• Exercise aim:
Answer these questions about the forum posts on ski brake bands below:
1. What does the first post say would be most helpful to post?
2. Where must broccoli bands come from for them to work?
3. What are old bike tubes called in the final line?

Think it would be most helpful if you can post a video showing the motions you use while applying said "bands". It could be that your technique just requires a bit of refinement - sounds like you may be forcing the rubber into an unnatural position.That often results in too many being required. Common mistake with new brocoli eaters. 

post #35 of 37

Broccoli bands only work if you get your broccoli from costco, in bulk. Otherwise they are too small. I have hundreds of rubber bands too, but they are too small and weak for ski brakes. And while the time spent putting four rubber bands on seems small, think of how much time it adds up to in a lifetime of skiing. BTW cut-up bike tubes (the fatter the better) also work around the base of your sailboard mast to hold the long end of your downhaul so you don't step on it, slip, and fall off the board while doing a step jibe (although I fall off anyway). And I'm sure we can think of many other uses for old bike tubes now that we've solved the step-in problem. 

 

Old bike tubes are the new duct tape.

• The data:

DFT results

compound; symmetry; functional; remark; net spin moment [Bohr magnetons per atom]
Bi₇Zn₁₆GaV₈O₄₈; P1, #1; r²SCAN; -; 0.00
HoSc15In16S48; P1; HSE06+D3; 4f moments left out; 0.00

DFT results

When TaNbCN in P4/mmm (+1.5% uniaxial deformation along [001]) is calculated with SCAN, the density of states within about 0.2 eV of the Fermi level is 0.385 states/eV per atom, the mean Fermi velocity is 8.480 10⁵ m/s, the energy relative to the unstrained cell is 4.534 meV/atom and the uniaxial stress, positive in tension is 8.630 GPa.

We ran LDA on Cs2Zn3N2Te in P6/mmm (remark: doubtful) and found that its hole mass (harmonic mean over directions) is 0.586 m_e.

When MnRu6Al in P4/mmm is calculated with GGA-PBE, the density of states within about 0.2 eV of the Fermi level is 1.154 states/eV per atom, the spin polarisation near the Fermi level is 7.21 % and the largest spin moment on one atom is 2.127 μB.

When Janus SnSSe in P3m1 (+3.6% uniaxial strain along [11-20]) is calculated with PBE+D3, the hole mass (harmonic mean over directions) is 0.743 m_e, the energy relative to the unstrained cell is 8.655 meV/atom and the uniaxial stress, positive in tension is 2.998 GPa.

When TaW3C2 in P63/mmc is calculated with SevenNet-0 (machine-learned potential), the bulk modulus is 181 GPa.

We ran MACE-MPA-0 (machine-learned potential) on TiSi2TaC4 in P3m1 and found that its volume is 12.1 Å³ per atom.

When Au3Al in Pm-3m is calculated with EAM (force field), the bulk modulus is 135 GPa.

When Mo2SSe3 in P-3m1 (P-3m1 chemical order, 5% hetero-pairs) is calculated with PBE+D2 (remark: doubtful: it includes the strain energy of another functional's geometry), the energy of formation is -0.71 eV per atom.

We ran GGA-PBEsol on Sr4AlSbO8 in C2/m (remark: doubtful: it includes the strain energy of another functional's geometry) and found that its energy of formation is -2.72 eV per atom.

When GeBi2Sb2Te7 in P3m1 (strained +0.75% in shear between [1-100] and [0001]) is calculated with HSE06@PBE (remark: doubtful: the step to a band edge, which was taken from another method's bands, may not hold here), the calculated smallest direct gap is 0.462 eV.

We ran GGA-PBEsol on CuAu2Sb2 in I4/mmm and found that its energy of formation is 0.30 eV per atom.

We ran GLLB-SC on a two-dimensional crystal of SnGeTe2 and found that its calculated smallest direct gap is 1.207 eV.

When Ca2Cu6P5 in I4/mmm ((001)-plane biaxial strain: -2%) is calculated with GGA-PBE (remark: doubtful), the mean in-plane stress, positive in tension is -3.347 GPa.

When Sc2InN3 in P-3m1 (+3% biaxial strain in the (0001) plane) is calculated with LDA, the strain normal to the (0001) plane is -1.661 %.

When CdAl2O4 in I-4 (pressurized to 4 GPa) is calculated with HSE06@PBE, the calculated smallest direct gap is 4.927 eV.

When fluorite CaF2 ((001) biaxial strain, ε∥ = -3%, ε⊥ = 0) is calculated with GGA-PBEsol, the mean distance to the nearest neighbour is 2.303 Å, the shortest distance from F to its first shell of neighbours is 2.303 Å and the longest distance from F to its first shell of neighbours is 2.303 Å.

We ran LAK on Gd2AsO2 in I4/mmm and found that its volume is 19.4 Å³ per atom.

When TiTaAl6 in P4/mmm is calculated with GGA-PBEsol, the lowest optical phonon at the zone centre (negative if imaginary) is 139.9 cm⁻¹.

We ran GGA-PBEsol on KAs4O6I in P6/mmm (remark: doubtful: it includes the strain energy of another functional's geometry) and found that its energy of formation is -1.32 eV per atom.

We ran GLLB-SC on BaFBr in P4/nmm (keeping the BaFCl lattice) and found that its calculated smallest direct gap is 8.050 eV. In the lab, unstrained BaFBr (P4/nmm) shows a band gap of 8.3 eV (excitation spectrum threshold).

When Cs2PtBr3F3 in Fmm2 is calculated with LDA (remark: doubtful: it includes the strain energy of another functional's geometry), the energy of formation is -1.79 eV per atom.

When Sr2NiTeO6 in P4/mcc is calculated with r²SCAN (remark: not the ground state; doubtful: it includes the strain energy of another functional's geometry), the energy of formation is -2.00 eV per atom.

When NiSn3Sb in P4_2/mnm is calculated with GGA-PBE, the net moment is 0.00 μB per atom.

We ran LDA on BiSe in P21/c and found that its energy of formation is -0.13 eV per atom. As measured, BiSe (P-3m1) has a formation enthalpy of -44 kJ/mol (298.15 K, solution calorimetry).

Q: What does DFT-PBE give for a (100) film of MoPt (approximately 9 Å in thickness, {0001}-oriented in the parent hexagonal frame, titanium in place of the outermost molybdenum)?
A: The density of states within about 0.2 eV of the Fermi level is 1.207 states/eV per atom.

{"formula": "Bi2FeGaO6", "sg": "P1", "xc": "r²SCAN+U", "elastic constant (C11) [GPa]": 133, "elastic constant (C12) [GPa]": 57.6, "elastic constant (C13) [GPa]": 72.6, "elastic constant (C22) [GPa]": 141, "elastic constant (C23) [GPa]": 61.2, "elastic constant (C33) [GPa]": 139}
{"formula": "BaNiZnGa2", "sg": "P4/mmm", "xc": "r²SCAN", "elastic constant (C11) [GPa]": 156, "elastic constant (C12) [GPa]": 21.8, "elastic constant (C13) [GPa]": 19.5, "elastic constant (C33) [GPa]": 147, "elastic constant (C44) [GPa]": 24.7, "elastic constant (C66) [GPa]": 27.4}
{"formula": "NH4Ni(HCO2)Cl2", "sg": "C2/c", "xc": "r²SCAN+U+rVV10", "elastic constant (C11) [GPa]": 25.4, "elastic constant (C12) [GPa]": 26.8, "elastic constant (C13) [GPa]": 20.1, "elastic constant (C22) [GPa]": 47.7, "elastic constant (C23) [GPa]": 25.4, "elastic constant (C33) [GPa]": 94.0}
{"formula": "orthorhombic yttrium(III) telluride (Y2Te3)", "sg": "Fddd, no. 70", "xc": "r²SCAN+rVV10", "elastic constant (C44) [GPa]": 19.0, "elastic constant (C55) [GPa]": 28.6, "elastic constant (C66) [GPa]": 19.8}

Simulation summary

According to DFT-PBEsol, S substituting for Si at the (114)[1-10] symmetric tilt grain boundary in C11b MoSi2 (one solute atom per 0.81 nm²) (remark: not checked against measurements; the fracture surfaces are metastable) has a Rice-Wang ΔW_sep per solute, most favorable free-surface site on either side of the fracture (< 0 embrittling) of -1.62 eV.

At the PBE0-D3(BJ) level, gaseous NbHF4 shows a magnitude of the dipole moment of 0.20 D, a HOMO eigenvalue of -9.83 eV, a calculated frontier orbital energy gap of 6.83 eV, a zero-point energy (ZPE) of 43.4 kJ mol⁻¹, a standard molar entropy at 298 K of 334 J/(mol K) and a strongest IR band position (harmonic) of 707 1/cm.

Computed values

PBE run on SnSi4Ge5 (R3m), +2% biaxial strain in the (11-20) plane (remark: doubtful: the k-mesh, or the interpolation on it, may be too coarse) finished: DOS within ~0.2 eV of EF = 0.070 states/eV per atom
SevenNet-l3i5 (machine-learned potential) run on In2GaAlS6 (R3) finished: Hill shear modulus = 24.81 GPa, Young's modulus E in the Hill approximation = 67.54 GPa, C11 = 130.1 GPa, C12 = 72.74 GPa, C13 = 49.70 GPa, C33 = 128.0 GPa
PBE run on Nb2Mo3Co3 (Amm2) finished: DOS within ~0.2 eV of EF = 1.270 states/eV per atom
r²SCANh run on magnesium cobaltite (MgCo2O4) (Pmmn) finished: theoretical smallest valence-to-conduction band gap at the same k-point = 2.903 eV
SCAN run on Mg2AsI (R3m), +3% [11-20] uniaxial strain finished: theoretical bandgap energy = 1.06 eV
WC run on MgZrN2 (R-3m) finished: mean atomic volume = 11.5 A^3/atom
PET-OMat-S (machine-learned potential) run on 3R-calcium disilicide, +2.4% biaxial (0001) strain at constant perpendicular cell length finished: strain energy = 12.59 meV per atom, mean in-plane normal stress in the tension-positive convention = 3.490 GPa
PBE run on NaLiV2O6 (C2/c), (001) plane strained biaxially by -2% finished: theoretical bandgap energy = 3.11 eV
PBE run on Tl2Te5 (I4/m) finished: direction-averaged hole mass mh (harmonic mean) = 0.267 m_0
PBE run on NbAu7 (Im-3m) finished: density = 16.99 g cm⁻³, mean distance to the closest neighbouring atom = 2.858 Å, lattice parameter a = 6.601 Å, mean Nb-site bond distance (CN = 8) = 2.858 Å
vdW-DF-cx run on SnGeO4 (Pmn21), (010) plane strained biaxially by +1% (remark: doubtful: the gap is so narrow that the bands may be inverted) finished: direction-averaged hole mass mh (harmonic mean) = 1.697 m_0
SevenNet-0 (machine-learned potential) run on Rb2AuCuO4 (Amm2) finished: E_f = -0.91 eV/atom
PBEsol run on Sc4Al3N7 (Immm), (001) plane strained biaxially by -2.4% finished: largest Al–ligand distance in the first coordination shell = 2.132 Å, lattice strain Δd/d0 of the (001) planes = 1.119 %
SevenNet-0 (machine-learned potential) run on strontium plumbate (SrPbO3) (Imma) finished: Hill shear modulus = 41.93 GPa, Young's modulus E in the Hill approximation = 110.6 GPa, total energy with respect to the Cmcm structure = 7.23 meV per atom, Hill-averaged Poisson ratio = 0.319, polycrystalline P-wave velocity = 4.632 km/s, S-wave velocity of the polycrystalline material = 2.388 km/s
LDA run on L10 NiCu, -1% [110] uniaxial strain finished: mean atomic volume = 10.4 A^3/atom
PBEsol run on cubic perovskite magnesium titanate finished: CBM effective mass = 0.31 m_0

• Written solution:
1. A video showing the motions used while applying the bands.
2. Costco, in bulk.
3. The new duct tape.